Behavioral Health Emergency Response Initiative (BHERi)
SUMMARY – The Behavioral Health Emergency Response Initiative (BHERi) is a joint national venture seeking to improve the response to 911 calls that involve a person experiencing a mental health emergency. BHERi’s goal is to ensure that a person in distress receives effective care that addresses underlying mental health needs.
Project Details
BHERi is a collaboration with the SCALE + Lab at New York University’s Marron Institute of Urban Management. The Meadows Institute leads the Texas Behavioral Health Emergency Response Initiative, a three-year, statewide effort to support cities and counties in enhancing how they respond to behavioral health emergencies. BHERi is designed to build on local efforts, connect what’s working, and provide tools and data so every community can strengthen its approach in a way that fits its own context. Funding is generously provided by Blue Meridian Partners. Additional support is provided by the Pew Charitable Trusts.
Overview
Each year, an estimated 48 million calls to 911 in the United States involve behavioral health. Too often these calls result in a person who is experiencing a mental health or substance use crisis being arrested or brought to the emergency room. BHERi seeks to implement a framework that allows anyone in Texas who is experiencing a behavioral health emergency to receive a person-centered, health-forward response that reduces risk, connects people to care, and strengthens community trust.
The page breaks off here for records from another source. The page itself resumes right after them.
# Learned estimates of DFT results for real and hypothetical materials (not first-principles results)

With an ML model of the study of adsorption in HSE06 (starting from r2SCAN+rVV10's structures), we obtain for a (10$\bar{1}$)-oriented MgHfO$_3$ surface in P$\bar{1}$, triclinic an adsorption energy E$_{ads}$ of CO calculated with the HSE06 hybrid functional of -0.31 eV.
With an ML model of the study of adsorption in HSE06 (starting from r2SCAN's structures), we obtain for the (110) surface of ScPd2In in Fm-3m a HSE06 ΔE$_{ads}$(S) of -2.07 eV.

A fitted model's guesses for materials that may not exist.

When B14H14MnP10 (No. 14) is calculated with ML-r²SCAN, the Curie–Weiss temperature is -137 K.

1. glassy GaTa (atomic ratio Ga:Ta = 78:22): ML-DFT-r2SCAN (remark: a learned potential made the glass) ΔE_f 0.04 eV atom⁻¹
2. InGeSe glass (atomic ratio In:Ge:Se = 18:38:44): ML-r²SCAN+rVV10 (remark: a learned potential made the glass) ΔE_f -0.22 eV atom⁻¹
3. amorphous Zr65P22Co13 oxide: ML-r²SCAN+rVV10 (remark: a learned potential made the glass) ΔE_f -3.24 eV atom⁻¹
4. amorphous Si47B45In8 oxide: ML-r²SCAN+rVV10 (remark: a learned potential made the glass) ΔE_f -2.67 eV atom⁻¹
5. amorphous As3Te63Se34: ML-r²SCAN+rVV10 (remark: a learned potential made the glass) ΔE_f 0.10 eV atom⁻¹
6. Ta₂₂.₂Zr₃.₉Ti₂.₄Si₁.₂O₇₀.₄ glass: ML-r²SCAN+rVV10 (remark: a learned potential made the glass) ΔE_f -3.12 eV atom⁻¹
7. glassy ZrCoFe (atomic ratio Zr:Co:Fe = 35:34:31): ML-DFT-r2SCAN (remark: a learned potential made the glass) ΔE_f -0.04 eV atom⁻¹
8. amorphous Fe45B46Ti9: ML-DFT-r2SCAN (remark: a learned potential made the glass) ΔE_f -0.14 eV atom⁻¹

# Output of a DFT surrogate for real and hypothetical materials

ML-r²SCAN+rVV10 run on Hg3Zn2SSe4 [P1], (322) surface finished: surface energy = 0.4 J/m²
ML-HSE06 run on Ag2In2TeS3 [C2], S_In (remark: further charges may be stable) finished: transition level above valence band (0/-1) = 0.7 eV
ML-r²SCAN+rVV10 with HSE06 band edges run on P6_3/mmc WSe2 (0001)/I4mm BaSrTi2O6 (110) [perovskite (100)] junction finished: valence offset (film less substrate) = 1.8 eV
ML-HSE06 run on Cs2ThAt6 [Fm-3m] finished: electronic permittivity = 4.1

Output of a DFT surrogate (not first-principles results).

- NbZrAlOx glass (Nb:Zr:Al = 55:25:20): ML-r2SCAN meta-GGA (remark: a learned potential made the glass) static dielectric constant 19.5
- Cs2RbPa9N12O6 (P-1, no. 2), Sn_{O} defect: ML-DD-RSH-CAM (remark: further charges may be stable) transition level above valence band (+1/0) 1.88 eV
- hexagonal MoN(10-10)/tetragonal Ba2OTe(001): ML-r2SCAN+rVV10 with HSE06 band edges (remark: this method failed a lab check) electron barrier 0.58 eV
- crystalline Nb3ZrN4 deposited on a-HfO2, with 7 O/nm² at the interface: ML-r2SCAN meta-GGA (remark: a learned potential made the glass) unrelaxed work of separation 4.29 J/m²
- hexagonal WC(10-10)/triclinic In4Sn3O12(001): ML-r2SCAN+rVV10 with HSE06 band edges (remark: this method failed a lab check) electron barrier -0.33 eV
- LaRh3 on GaSb(110): ML-r2SCAN with HSE06 band edges (remark: this method failed a lab check) electron barrier 0.36 eV
- CuHBS3O12 (P-1, no. 2): ML-r2SCAN+U bulk modulus 32.5 GPa
- ordered RbNaTe0.5S0.5 (P4mm, no. 99): ML-r2SCAN+rVV10 mean electron mass 0.28 m_e
- monolayer h-BN on Ca2N: ML-r2SCAN+rVV10 unrelaxed work of separation 0.42 J/m²
- Li2MgF4 (I4/mmm, no. 139): ML-HSE06 hybrid DFT estimated band gap 9.63 eV
- a-Nb0.7Al0.3O2.2 on 1L-MoSe2: ML-r2SCAN with hybrid band edges (remark: a learned potential made the glass; this method failed a lab check) electron barrier 0.23 eV
- Sr5BaS6 (C2/m): ML-r2SCAN and r2SCAN+rVV10 electronic permittivity 4.34
- Ir(001)/KCl(001) interface: ML-r2SCAN+rVV10 (remark: this method failed a lab check) work of separation 0.54 J/m²
- Ta3AsP6O24 (R3, no. 146): ML-HSE06 hybrid DFT estimated band gap 3.98 eV
- NbNi3 on GaP(001): ML-r2SCAN with HSE06 band edges (remark: this method failed a lab check) electron barrier 1.21 eV
- fcc Pt(100) grown on rhombohedral SrSn2As2(0001): ML-r2SCAN+rVV10 (remark: this method failed a lab check) work of separation 2.44 J/m²
- SrScNpO6 (P-31c, no. 163), v_{O}^{×} defect, oxygen chemical potential at its upper limit: ML-r2SCAN meta-GGA defect formation energy 2.40 eV
- Mg2VSbO6 (R3): ML-r2SCAN+U mean electron mass 8.9 m_e
- CaMg3V2Zn (Imm2, no. 44): ML-r2SCAN meta-GGA estimated band gap 0.00 eV
- KEuAt3(100) surface (Pnma, no. 62), from the bulk band edges: ML-r2SCAN+rVV10 ionization energy 3.95 eV
- largely disordered ScTc deposited on a-ZrO2, with 2 O/nm² at the interface: ML-r2SCAN meta-GGA (remark: a learned potential made the glass; this method failed a lab check) effective work function 3.48 eV
- Ag(110)/1L-WSi2N4 contact: ML-r2SCAN+rVV10 unrelaxed work of separation 0.43 J/m²
- K2MgNiF6 (P4/mmm, no. 123): ML-r2SCAN+U energy of formation -3.14 eV/atom
- Fe3GdTi4O12 (R3m, no. 160): ML-r2SCAN+U energy of formation -2.85 eV/atom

A growing body of evidence underscores three essential elements of an effective behavioral health emergency response:
- Identify calls to 911 that involve behavioral health.
- Providing an appropriate response to these calls that effectively, efficiently, and safely connects people to the services they need.
- Ensuring options are available 24/7, other than the emergency room or jail, where first responders can bring people who need immediate care.
Increasing the likelihood a 911 call involving a person in crisis results in a connection to effective community-based care depends on extensive coordination among first responders (police, fire, EMS, and Emergency Communications Centers) and organizations that provide and administer behavioral health services. First responders and behavioral health organizations are funded and regulated by a complex web of local and state government agencies and public and private payers of health services. No single government agency runs this fragmented system.
How BHERi Works
BHERi provides technical assistance that adapts to each community’s starting point. Local teams move through four phases at a pace that reflects local needs:
- Engage & Assess: Understand current strengths and opportunities.
- Design: Co-create a local implementation plan with leaders and stakeholders.
- Implement & Track: Support local partners as they refine and expand response options.
- Measure & Improve: Provide shared metrics and evaluation tools to track progress.
Core Goals of BHERi
The core goals of BHERi are:
- Support 911 telecommunicators with training and certification to accurately identify and code behavioral health emergencies.
- Expand access to health-forward response options available around the clock.
- Increase officer safety and community confidence by reducing risk in crisis encounters.
- Strengthen innovation in 911 coding to better capture complex calls involving behavioral health and public safety.